Pride goeth…

Today I had one of those “No wonder I’m depressed” moments. I was reading through a podcast transcript on Imposter Syndrome, and there’s a short aside about telling people they’re smart versus telling them they worked hard, and I came across this gem.

Chuck: My mom basically told me whenever I’d come home complaining about the other kids at school, that they were jealous of me because I was smarter than them. And that that’s why I was being picked on. So, I not only got the, “You’re smart” reinforcement, but then I got the “And it’s causing you problems” reinforcement. So, I didn’t really know which way to go with it, because I wanted to be smart and I identified with being smart, but then I wanted to be accepted too. And being accepted and being smart were mutually exclusive.

I can so relate.

I’ve said before that I’ve always struggled with social issues, but the severity of that struggle has varied over time. Fourth grade was when things really hit the fan for me and I went from passively unpopular to actively bullied. And of course, this was one of the things I was told to try and cheer me up, that the other children were just jealous of me. Like pretty much everything I was told on this subject, I never believed it (which is probably a good thing–much of the advice I got was rather depressing if you think about it very much). There’s two negative aspects to this kind of advice–first, it makes it the victim’s fault that they’re being bullied. There’s a lot of advice of this stripe going around, and all of it misses the point that someone else is choosing to be a bully. The other negative aspect, specific to this variant, is that it takes one of a person’s good qualities, something most of us aspire to, and turns it into something bad.

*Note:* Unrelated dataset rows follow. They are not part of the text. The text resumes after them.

According to DFT (PBEsol), ZrSi2N4 [R3m] has a formation energy per atom of -1.0 eV per atom.
At the DFT (PBEsol) level, ordered Sc<sub>0.6</sub>In<sub>0.4</sub>N [#71] shows a formation energy per atom of -1.1 eV per atom.
According to r²SCAN+D3(BJ), ReWS<sub>4</sub> [#187] has a formation energy per atom of -0.7 eV per atom.
At the DFT (PBEsol) level, LiNbO2 [P-6m2] (remark: doubtful: it includes the strain energy of another functional's geometry) shows a formation energy per atom of -1.9 eV per atom.
At the MACE-MPA-0 (machine-learned potential) level, ZnCo2Ge [Fm-3m] shows a formation energy per atom of -0.1 eV per atom.
At the DFT (PBEsol) level, Ni<sub>2</sub>Ti<sub>2</sub>TaSi<sub>3</sub> [#6] shows a formation energy per atom of -0.5 eV per atom.
At the DFT-LDA level, AlIn<sub>5</sub>PSb<sub>5</sub> [#8] shows a formation energy per atom of -0.1 eV per atom.
At the DFT-LDA level, ScCuAsCl [#160] shows a formation energy per atom of -0.8 eV per atom.
At the PET-MAD-S 1.6 (machine-learned potential) level, HfZrTa2S8 [P422] shows a formation energy per atom of -1.2 eV per atom.
According to DFT (PBE), TaSc<sub>2</sub>KO<sub>6</sub> [#99] has a formation energy per atom of -2.9 eV per atom.
At the DFT (PBEsol) level, InAu<sub>2</sub> [#194] shows a formation energy per atom of -0.1 eV per atom.
At the DFT-LDA level, Al<sub>5</sub>W<sub>2</sub>Ta<sub>3</sub> [#123] shows a formation energy per atom of -0.1 eV per atom.
According to DFT (PBEsol), FeMnCdPb [P4mm] has a formation energy per atom of 0.5 eV per atom.
At the PET-OMat-S (machine-learned potential) level, AlGa<sub>2</sub>As<sub>3</sub> [#8] shows a formation energy per atom of -0.4 eV per atom.
At the DFT (PBE) level, Ir<sub>3</sub>V<sub>2</sub>Tb [#74] shows a formation energy per atom of -0.5 eV per atom.
At the MACE-MPA-0 (machine-learned potential) level, Ru<sub>3</sub>Mo<sub>2</sub> [#164] shows a formation energy per atom of 0.1 eV per atom.
At the DFT (PBE) level, In3N2Sb [I-4m2] shows a formation energy per atom of 0.3 eV per atom.
According to DFT (PBE), ZnWO3 [C2/m] has a formation energy per atom of -1.6 eV per atom.
According to BLYP, NiPtCoFe [#47] (remark: doubtful: it includes the strain energy of another functional's geometry) has a formation energy per atom of -0.1 eV per atom.
At the DFT (PBE) level, AsTaO4 [Cmcm] shows a formation energy per atom of -2.1 eV per atom.
According to r²SCAN+D4, GaIn<sub>3</sub>Te<sub>2</sub>Se<sub>2</sub> [#156] (remark: doubtful: it includes the strain energy of another functional's geometry) has a formation energy per atom of -0.5 eV per atom.
According to SevenNet-0 (machine-learned potential), wurtzite MgO has a formation energy per atom of -2.6 eV per atom. Measurements on MgO (fcc, Fm-3m) find a formation enthalpy of -143.84 kcal/mol (298 K).
According to DFT (PBEsol), Mn<sub>2</sub>Y<sub>2</sub>Se<sub>7</sub> [#227] (remark: not the ground state) has a formation energy per atom of -1.0 eV per atom.
At the r²SCAN+D3(BJ) level, ZnHgSSe [#156] shows a formation energy per atom of -0.6 eV per atom.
crystal	space group	case	theory	remark	result	experiment
SrCa2Zn2Si2	R-3m	(11-20) surface, 4.2 Å film	HSE	doubtful: it includes the strain energy of another functional's geometry	surface energy 0.9 J/m²	-
FeRuSrGe2	I-4m2	neutral vacancy on the ruthenium sublattice, supercell size: 25 atoms	r²SCAN+rVV10	-	DOS near E$_{F}$ (about ±0.4 eV) 0.470 states/eV per atom; spin polarization near the Fermi level -18.79 %; net μ$_{spin}$ per cell 11.97 μB; highest spin moment of any atom 2.617 μB	-
FeAgF$_{4}$	Cmcm	-	r²SCAN+rVV10	not the ground state	calculated largest energy gap near the Fermi level 0.768 eV; calculated energy gap between occupied and unoccupied states 0.768 eV	-
epsilon-FeSi-type NiSi	-	Co$_{\mathrm{Ni}}$, 6.25% Co doping	r²SCAN	-	cell parameter a 4.456 Å; mean distance between the dopant and its 7 nearest neighbours 2.360 Å; per-atom volume change ΔV/V$_{0}$ -0.577 %	-
NiGeO3	R-3	-	GGA-PBEsol	-	ΔE$_{f}$ -1.3 eV atom⁻¹	-
LaMgNO	Pca2$_{1}$	-	GGA-PBEsol	-	reciprocal of the direction-averaged inverse hole effective mass 0.894 m₀; G$_{Hill}$ 38.06 GPa; aggregate Young's modulus Y (VRH) 100.9 GPa; Poisson's ratio from the Hill-averaged bulk and shear moduli 0.325; polycrystalline longitudinal sound velocity 5.326 km s⁻¹	-
cubic perovskite SrFeO3	Pm-3m	-	SCAN	-	DOS near E$_{F}$ (about ±0.4 eV) 0.176 states/eV per atom; spin polarization near the Fermi level 3.73 %; highest spin moment of any atom 3.313 μB	ordered moment 2.96 μB (for Fe, at 2 K, by neutron diffraction, on a single crystal)
K$_{2}$HOCl	P2$_{1}$/m	-	r²SCAN+D3(BJ)	-	average volume per atom 20 Å^3/atom	-
AlHf$_{4}$C$_{2}$Te	P$\bar{6}$m2	-	r²SCAN	-	DOS near E$_{F}$ (about ±0.2 eV) 0.187 states/eV per atom	-
ordered Mg$_{0.875}$Zn$_{0.125}$O	Cm	S$_{\mathrm{O}}$ (site 3 of 8), 1 out of 32	r²SCAN+D3(BJ)	-	calculated largest energy gap near the Fermi level 3.290 eV; calculated energy gap between occupied and unoccupied states 3.290 eV	-
(010) Ga$_{2}$TiF$_{8}$ surface	C2/m	3.4-Å-thick slab	HISS+SOC	-	calculated band gap 4.8 eV	-
Pd6Au5In	Immm	(001) surface, 6.2 Å film	GGA-PBEsol	doubtful: the k-mesh, or the interpolation on it, may be too coarse	workfunction 5.3 eV	-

{"compound": "the reaction SiH2I* → SiHI* + H* on Ni/Si-terminated NiSi(111)", "method": "rev-vdW-DF2", "transition-state Si–H bond length for the bond being broken [angstrom]": 2.11, "imaginary frequency of the transition state (magnitude, rigid slab) [cm-1]": 620, "Bader charge on the adsorbate in the transition state (net) [e]": -0.14, "zero-point energy correction to the forward activation energy [eV]": -0.08}
{"compound": "the reaction SiH* → H* + Si* on Mo(111)", "method": "rev-vdW-DF2", "transition-state Si–H bond length for the bond being broken [angstrom]": 1.81, "imaginary frequency of the transition state (magnitude, rigid slab) [cm-1]": 462, "Bader charge on the adsorbate in the transition state (net) [e]": -0.62, "zero-point energy correction to the forward activation energy [eV]": -0.05}
{"compound": "loss of one H atom from adsorbed SiHCl2 to the Ru(0001) surface, leaving SiCl2* and H*", "method": "rev-vdW-DF2", "transition-state Si–H bond length for the bond being broken [angstrom]": 2.09, "imaginary frequency of the transition state (magnitude, rigid slab) [cm-1]": 245, "Bader charge on the adsorbate in the transition state (net) [e]": 0.04, "zero-point energy correction to the forward activation energy [eV]": -0.03}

Simulation summary

| Compound | Symmetry | System | Method | Remark | Result | experimental value |
|---|---|---|---|---|---|---|
| WAg5 | R32 | - | DFT (r2SCAN) | - | lowest optical phonon at the zone centre (negative if imaginary) 55.98 cm⁻¹ | - |
| Y3AgGa2 | P4/mmm | - | DFT-PBEsol | - | density of states within about 0.2 eV of the Fermi level 0.685 states/eV per atom; shear modulus (Hill average) 31.73 GPa; Young's modulus (Hill average) 83.12 GPa; elastic constant C11 103.1 GPa; elastic constant C12 45.76 GPa; elastic constant C13 66.88 GPa | - |
| LaPd4In2 | I4/mmm | - | DFT (r2SCAN) | - | resistivity from phonons at 300 K (in the basal plane) 15.21 μΩ cm; resistivity from phonons at 300 K (along c) 16.95 μΩ cm; electron-phonon coupling constant λ 0.381; electrons' mean free path at 300 K 9.079 nm | - |
| HfTiC2 | Pmmn | - | DFT (r2SCAN) | - | density of states within about 0.2 eV of the Fermi level 0.129 states/eV per atom | - |
| Sc4AlGaN2 | P-6m2 | fixed Sc4InGaN2 cell | hybrid DFT (HSE06) | - | density of states within about 0.2 eV of the Fermi level 0.427 states/eV per atom | - |
| ScPdAg | Fmm2 | - | DFT (r2SCAN) | - | density of states within about 0.4 eV of the Fermi level 0.514 states/eV per atom; highest zone-centre vibration of the computed cell 240.4 cm⁻¹ | - |
| ScZrIr2 | Cmmm | - | hybrid DFT (HSE06) | - | calculated band gap 0.00 eV | - |
| NS | P21/c | at 3 GPa | HSE06+D3 | doubtful: a label or description may not fit the structure that was computed | lattice constant a 4.297 Å; lattice constant b 4.504 Å; lattice constant c 6.749 Å | NS (P21/c): a = 4.153, b = 4.439, c = 7.637 Å (295 K, on the paper's own axes) |
| In2Ga2S3Se | R3m | +2% biaxial strain in the (0001) plane | r²SCAN+D3(BJ) | - | energy relative to the unstrained cell 6.593 meV/atom; mean in-plane stress, positive in tension 2.066 GPa | - |
| Nb5Cu | P4/mmm | - | DFT (LDA) | - | density of states within about 0.2 eV of the Fermi level 0.925 states/eV per atom | - |
| In6Si5 | R-3c | - | hybrid DFT (HSE06) | - | elastic Debye temperature 311.9 K | - |
| Pt3Ag | C2/m | - | DFT (r2SCAN) | - | density of states within about 0.4 eV of the Fermi level 1.037 states/eV per atom | - |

While I never believed that the people actively picking on me were jealous, that doesn’t mean no one was though, and my last few years of high school proved this. Because I wasn’t just one of the smart kids. I was the smart kid who didn’t study and finished her work in half the time the other kids at the top of the class got while pulling down the same grades. That didn’t win me any friends, and some people were sure to point this out, asking me how I managed it (not that I had a real answer). At that point in my life I didn’t have a lot going for me, and my grades were pretty much the single objective proof that I had any redeeming qualities. And I learned to downplay them. One of the only things I had that I could take pride in, to reassure myself that I wasn’t a total loser, I couldn’t take pride in. Not publicly, anyways. Sure, I got affirmation from the adults in my life, but from my peers? One of the few good things I had was a source of solely negative attention from them. And that’s just plain messed up.